Pub Date: Jan. 25th, 2022
ISBN: 978-1-324-09161-5
Publisher: Liveright/Norton

The Nobel Prize winner fashions a moving, heartfelt memoir of his early life before and after Partition in Bengali India.

Always reflective and erudite, Sen (b. 1933), a professor of economics and philosophy at Harvard, reminisces on his academic and personal influences, creating an engaging portrait of a significant intellectual life. The son of urban Bengalis—his father was an academic who taught at Dhaka University, in what is now Bangladesh, and his mother was a modern dancer—the author traces his early upbringing studying Sanskrit with his father and grandfather, much influenced by the visionary, poet, and philosopher Rabindranath Tagore. Sen was sent to Tagore’s school in Shantiniketan, now in West Bengal, India, where he lived with his grandparents (after Partition in 1947, his family would be displaced there) and embarked on a kind of alternative, literary education without exams or corporeal punishment. Sen would incorporate in his later economic training the enormous tragedy of the Bengal famine of 1943, which he witnessed firsthand. “Starvation,” he writes, “is a characteristic of people not being able to buyenough food in the market—not of there being not enough food in the market.” Sen went on to study in Calcutta before moving to Trinity College, Cambridge, and then further advanced studies and research in the U.S. The author smoothly interweaves the rich history of the Bengali culture into his autobiography, often returning to discussions of British influence: “Two hundred years is a long time.
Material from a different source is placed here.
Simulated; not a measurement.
{"formula": "Cu5Au2Zn", "space_group": "I4/mmm", "property": "Bader charges", "method": {"name": "r²SCAN, with Bader's analysis of the density", "program": "our DFT code", "known_error": "In our tests on over 100 crystals, our DFT code's and VASP's mean charges of an element differed by 0.01 e in the median, and by about 0.3 e at most, in perchlorates, where our DFT code's match a calculation with all the electrons."}, "notes": ["Sites are numbered by element in the order of the structure's list, and are given only where an element's atoms differ by 0.05 e or more.", "A Bader charge is not an oxidation state: in a salt it's usually smaller, and in an alloy it also counts how the atoms share the space.", "Our own script averages the atoms' charges, and gives any maximum of the density on a bond between two like atoms of a non-metal or metalloid to those atoms.", "Electrons between the atoms, as in an electride, count as an atom's unless the density has a maximum there.", "The values leave out spin–orbit coupling."], "caution": "The crystal's structure or ground state is in some doubt; see the notes after the results.", "values": {"mean_charges_e": {"Cu": 0.12, "Au": -0.45, "Zn": 0.29}, "charges_of_unlike_sites_e": {"Cu1": 0.04, "Cu2": 0.14}, "mean_basin_volumes_Å3": {"Cu": 11.5, "Au": 18.2, "Zn": 11.7}}, "structure": {"cell": {"a": 4.265, "c": 11.632}, "sites": [["Cu", "2a", 0, 0, 0], ["Cu", "8g", 0, 0.5, 0.1126], ["Au", "4e", 0, 0, 0.2489], ["Zn", "2b", 0, 0, 0.5]], "relaxed_in": "r²SCAN", "starting_structure": "a calculated one from the Alexandria database"}, "ground_state": {"method": "r²SCAN", "program": "our DFT code", "energy_above_hull_meV_per_atom": 35, "magnetic_order": "none"}, "notes_on_the_results": {"notes": ["The remaining notes are on the crystal's structure and ground state.", "The crystal's relaxation moved far from the starting structure."]}, "run_times": {"this_property": ["Our DFT code, r²SCAN single point with Bader charges (8 atoms, 864 k-points): 52 s on 4 vCPUs (Intel Xeon)."]}}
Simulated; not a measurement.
{"formula": "Ni21InB20", "space_group": "Pm-3m", "property": "a calculation that gave no result", "of": {"calculation": "the vibrations' shifts with pressure"}, "method": {"name": "the vibrations' shifts with pressure, for the crystal as relaxed in r²SCAN", "program": "dft"}, "structure": {"cell": {"a": 7.114}, "sites": [["Ni", "3c", 0, 0.5, 0.5], ["Ni", "6e", 0.2677, 0, 0], ["Ni", "12j", 0.5, 0.2102, 0.2102], ["In", "1b", 0.5, 0.5, 0.5], ["B", "8g", 0.2072, 0.2072, 0.2072], ["B", "12i", 0, 0.3017, 0.3017]], "relaxed_in": "r²SCAN", "starting_structure": "a measured one from the Crystallography Open Database"}, "ground_state": {"method": "r²SCAN", "program": "dft", "energy_above_hull_meV_per_atom": 5, "magnetic_order": "none"}, "notes_on_the_results": {"notes": ["It was stopped before it finished."]}, "run_times": {"this_calculation": ["r²SCAN relaxation in a fixed cell, 3 runs (42 atoms, 256 k-points): from 47 s (3 steps) to 79 s (5 steps) on 16 vCPUs (Intel Xeon), summing to 3.1 min.", "r²SCAN DFPT Γ-point phonons with their ground state, unfinished (42 atoms, 256 k-points): 5.0 h on 16 vCPUs (Intel Xeon).", "Together these used 81 vCPU-hours."]}}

What did the British achieve in India, and what did they fail to accomplish?” Sen also provides deeply personal, often moving reflections on the course of his academic work in welfare economics, a subject that was initially dismissed as irrelevant at Cambridge—but that would eventually win him the Nobel Memorial Prize in Economic Sciences in 1998.

Illuminating and wonderfully accessible as both an intimate coming-of-age tale and a crash course in economics.